Chatral Rinpoche, Compassionate Action

When we practice bodhicitta prayers or meditations, it may look like we are alone, like we are practicing for ourselves, but we are not practicing for ourselves, and we are not alone. All beings are interconnected, and in that sense they are present or affected. Milarepa sang, "When I am alone, meditating in the mountains, all the Buddhas past, present, and future are with me. Guru Marpa is always with me. All beings are here."
We are not practicing for ourselves alone, since everybody is involved and included in the great scope of our prayers and meditations on this perfectly pure motivation. The natural outflow of so-called "solitary meditation or prayer" is spontaneous benefit for others; it's like the rays of the sun, rays which spontaneously reach out. This good heart, pure heart, vast and open mind, is called in Tibetan sem karpo, white mind. It means pure, vast, and open heart. This is innate bodhicitta. It is not something foreign to us, as we well know, yet it is something we could relate to more, cultivate, generate, and embody. We talk about vast and profound teachings of Dharma, such as Dzogchen, but without this goodness of heart, this unselfishness, it is mere chatter, gossip, and rationalization.

- [Problem statement]: List everything that the bodhicitta text says we could do with innate bodhicitta, as given in the sentence that begins "It is not something foreign to us".

- [Stored data]:
DFT results

Calculations on As2 Cd1 Si1 [Fdd2] with HSE06 yield a calculated band gap of 1.49 eV. Experimentally, As2 Cd1 Si1 (chalcopyrite, I-42d) has a band gap of 1.55 eV (at Γ).
With HSE06+D3(BJ), we obtain for Bi6 S2 Te7 [C2/m] (under biaxial strain of -1.5% in the (100) plane) a calculated band gap of 0.81 eV.
Calculations on Cr1 O8 Rb1 S2 [P3̄] with mBJ yield a calculated band gap of 4.15 eV.
With HSE06, we obtain for Cu2FeAlO4 [P312] a calculated band gap of 1.53 eV.
With r²SCAN, we obtain for Li2ReI6 [P-31m] (remark: not the ground state) a calculated band gap of 1.19 eV.
Calculations on Co4 Ni1 [I4/mmm] (fixed NiCu₄ cell) with PBEsol yield a calculated band gap of 0.00 eV.
Calculations on C₄₈H₂₀Cl₄ [P1̄] with DD-RSH-CAM yield a calculated band gap of 3.41 eV.
With HSE06, we obtain for ordered LuAs₀.₅Sb₀.₅ [R3̄m] (fixed Y₂AsSb cell) a calculated band gap of 0.00 eV.
Calculations on Se8 Sn3 V1 [P3̄m1] (under biaxial strain of -1.5% in the (0001) plane) with LDA yield a calculated band gap of 0.00 eV.
Calculations on B2 Fe2 Mn1 [P4/mbm] with PBEsol+DMFT yield a calculated band gap of 0.00 eV.
With PBE0-1/3, we obtain for Br1 H1 O1 Sr1 [C2/m] a calculated band gap of 7.13 eV.
Calculations on Ag2 Cu2 Ir2 Ni1 [P1] (P1 atomic arrangement with 68% mixed pairs) with HSE12s yield a calculated band gap of 0.00 eV.
With HSE06, we obtain for Cr1 Mg2 N4 Ta1 [P2/m] (-0.75% [100] uniaxial strain) a calculated band gap of 1.62 eV.
With HSE06, we obtain for Fe3 Mn1 Ni8 [Fmmm] (sheared by +3% between the [001] and [010] axes) a calculated band gap of 0.00 eV.
Calculations on Mn2 Mo1 N1 [R3̄m] with N12 (remark: not the ground state) yield a calculated band gap of 0.00 eV.
With HSE06, we obtain for Si4AsN3O2 [P1] (P1 order with 46% unlike pairs) a calculated band gap of 4.38 eV.
With HSE06, we obtain for Ca1 O4 W1 [I4₁/a] (sheared by +2.25% between the [110] and [001] axes) a calculated band gap of 5.59 eV.
With HISS, we obtain for Zn3NbAu4 [P4/mmm] a calculated band gap of 0.00 eV.
Calculations on Au1 Cs1 Se2 Te1 [C2/c] with OFR2 yield a calculated band gap of 0.91 eV.
With HSE06, we obtain for orthoenstatite-type MgGeO₃ a calculated band gap of 5.03 eV. When it is measured, the optical gap is 5.68 eV (polycrystal, 295 K, diffuse reflectance).
Calculations on Mg2MoInO6 [R3] (+1% biaxial strain in the (0001) plane) with HSE06 yield a calculated band gap of 0.00 eV.
Calculations on Ni1 O4 Sr3 [Pm3̄m] (fixed Sr₃PbO₄ cell) with HSE06 yield a calculated band gap of 2.03 eV.
Calculations on La2Y2PtCu3 [Cm] with HSE06 yield a calculated band gap of 0.00 eV.
Calculations on Cd1 K2 Pb1 [Cmcm] with HSE06 yield a calculated band gap of 0.22 eV.
Calculations on As1 Li1 Mn1 [P4/nmm] with PBEsol (remark: not the ground state) yield a calculated band gap of 0.00 eV.
Calculations on YInCu2O2Se2 [P4mm] with PBEsol yield a calculated band gap of 0.00 eV.
With HSE06, we obtain for Co2 Cu1 Ti3 [P4/mmm] (sheared by +0.75% between the [001] and [100] axes) a calculated band gap of 0.00 eV.
With rMS-RPBEl, we obtain for TaPtCoZn [F-43m] (remark: not the ground state) a calculated band gap of 0.00 eV.
With PBE0-1/3, we obtain for ordered PbS₀.₅Te₀.₅ [Pmc2₁] a calculated band gap of 1.18 eV.
Calculations on MgZrPd2 [P4/mmm] with TM yield a calculated band gap of 0.00 eV.
With MS0, we obtain for K1 Nb2 O6 Rb1 [Amm2] a calculated band gap of 2.90 eV.
With HSE06, we obtain for S1 Se2 Zn3 [P3m1] a calculated band gap of 2.50 eV.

Calculated properties

When 3C-SiC [F-43m] is calculated with DFT-PBEsol (remark: doubtful: it includes the strain energy of another functional's geometry), the energy difference ΔE with respect to the R3m phase is 1.38 meV atom⁻¹.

{"formula": "NbWMo2", "sg": "#123", "xc": "DFT-r2SCAN", "volume [Å³/atom]": 16.2}
{"formula": "Ga3AlPSb3", "sg": "#8", "xc": "PET-OMat-S (machine-learned potential)", "volume [Å³/atom]": 27.5}
{"formula": "V2CGe", "sg": "#160", "xc": "BLYP", "volume [Å³/atom]": 12.4}
{"formula": "Mg6CuAl", "sg": "#38", "xc": "PET-OMAD-S (machine-learned potential)", "volume [Å³/atom]": 19.4}
{"formula": "BaYCuS3", "sg": "#63", "xc": "DFT-HSE06", "volume [Å³/atom]": 23.2}
{"formula": "Si4GeSn3", "sg": "Cm", "xc": "vdW-DF2", "volume [Å³/atom]": 28.3}
{"formula": "VW", "sg": "#11", "xc": "PET-OMAD-S (machine-learned potential)", "volume [Å³/atom]": 14.4}
{"formula": "CsRbAu2Te2Se4", "sg": "C2", "case": "+1% uniaxial strain along [100]", "xc": "DFT-r2SCAN", "volume [Å³/atom]": 34.4}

Simulation summary

compound	space group	case	method	result
CaRh3GaGe	P-6m2	-	vdW-DF-C09	DOS near E_F (about ±0.4 eV) 0.492 states/eV per atom
Mg3Y3PdCuGa	P-6	Cd substituting for Cu, 16.7% Cd	DFT-LDA	DOS near E_F (about ±0.4 eV) 0.732 states/eV per atom
YMnRuC2	I-4m2	Mo substituting for Ru, 1 in 5	SOGGA	DOS near E_F (about ±0.4 eV) 0.643 states/eV per atom; DOS spin polarization near E_F -11.21 %; net spin magnetic moment per cell 4.135 μ_B; maximum atom-resolved spin moment 0.974 μ_B
Sc5Si3	P6_3/mcm	-	rVV10	DOS near E_F (about ±0.4 eV) 0.699 states/eV per atom
YZnSn	P6_3/mmc	lutetium dopant on an yttrium site (next to 6 Zn), site fraction 1/12	DFT (PBEsol)	DOS near E_F (about ±0.4 eV) 0.204 states/eV per atom
CaTiSb2	R3m	scandium dopant on a calcium site, site fraction 1/7	DFT (PBEsol)	DOS near E_F (about ±0.4 eV) 0.567 states/eV per atom
Hf2Mo2C3Si	P3m1	P substituting for C (site 1 of 6), 16.7% P	DFT (PBEsol)	DOS near E_F (about ±0.4 eV) 0.435 states/eV per atom
Fe3ZnSb8	P2/m	tin dopant on an antimony site (site 2 of 4), site fraction 1/16	r2SCAN meta-GGA	DOS near E_F (about ±0.4 eV) 0.459 states/eV per atom; DOS spin polarization near E_F -30.80 %; net spin magnetic moment per cell 8.582 μ_B; maximum atom-resolved spin moment 1.870 μ_B
ScTiO	P4/nmm	neutral oxygen vacancy defect, simulation box of 24 atoms	v2-sregTM	DOS near E_F (about ±0.4 eV) 0.815 states/eV per atom
2H-NbS2	-	cerium dopant on a niobium site, doped with 25% cerium	DFT (PBEsol)	DOS near E_F (about ±0.4 eV) 0.678 states/eV per atom
Pd7In	Fm-3m	-	DFT (PBEsol)	DOS near E_F (about ±0.4 eV) 1.182 states/eV per atom
TiAg4Al	Cmmm	-	DFT (PBEsol)	DOS near E_F (about ±0.4 eV) 0.443 states/eV per atom
Nb3W5	Im-3m	neutral tungsten vacancy defect (next to 8 W), simulation box of 32 atoms	TM	DOS near E_F (about ±0.4 eV) 0.705 states/eV per atom
NbTi3O8	C2/m	indium dopant on a titanium site (site 1 of 2), site fraction 1/12	DFT-LDA	DOS near E_F (about ±0.4 eV) 0.425 states/eV per atom
LaIrPdAs2	P4/nmm	-	r2SCAN meta-GGA	DOS near E_F (about ±0.4 eV) 0.418 states/eV per atom
YCo2AlC	Cmcm	-	r2SCAN meta-GGA	DOS near E_F (about ±0.4 eV) 0.569 states/eV per atom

- [Exercise output]:
- Relate to it more
- Cultivate it
- Generate it
- Embody it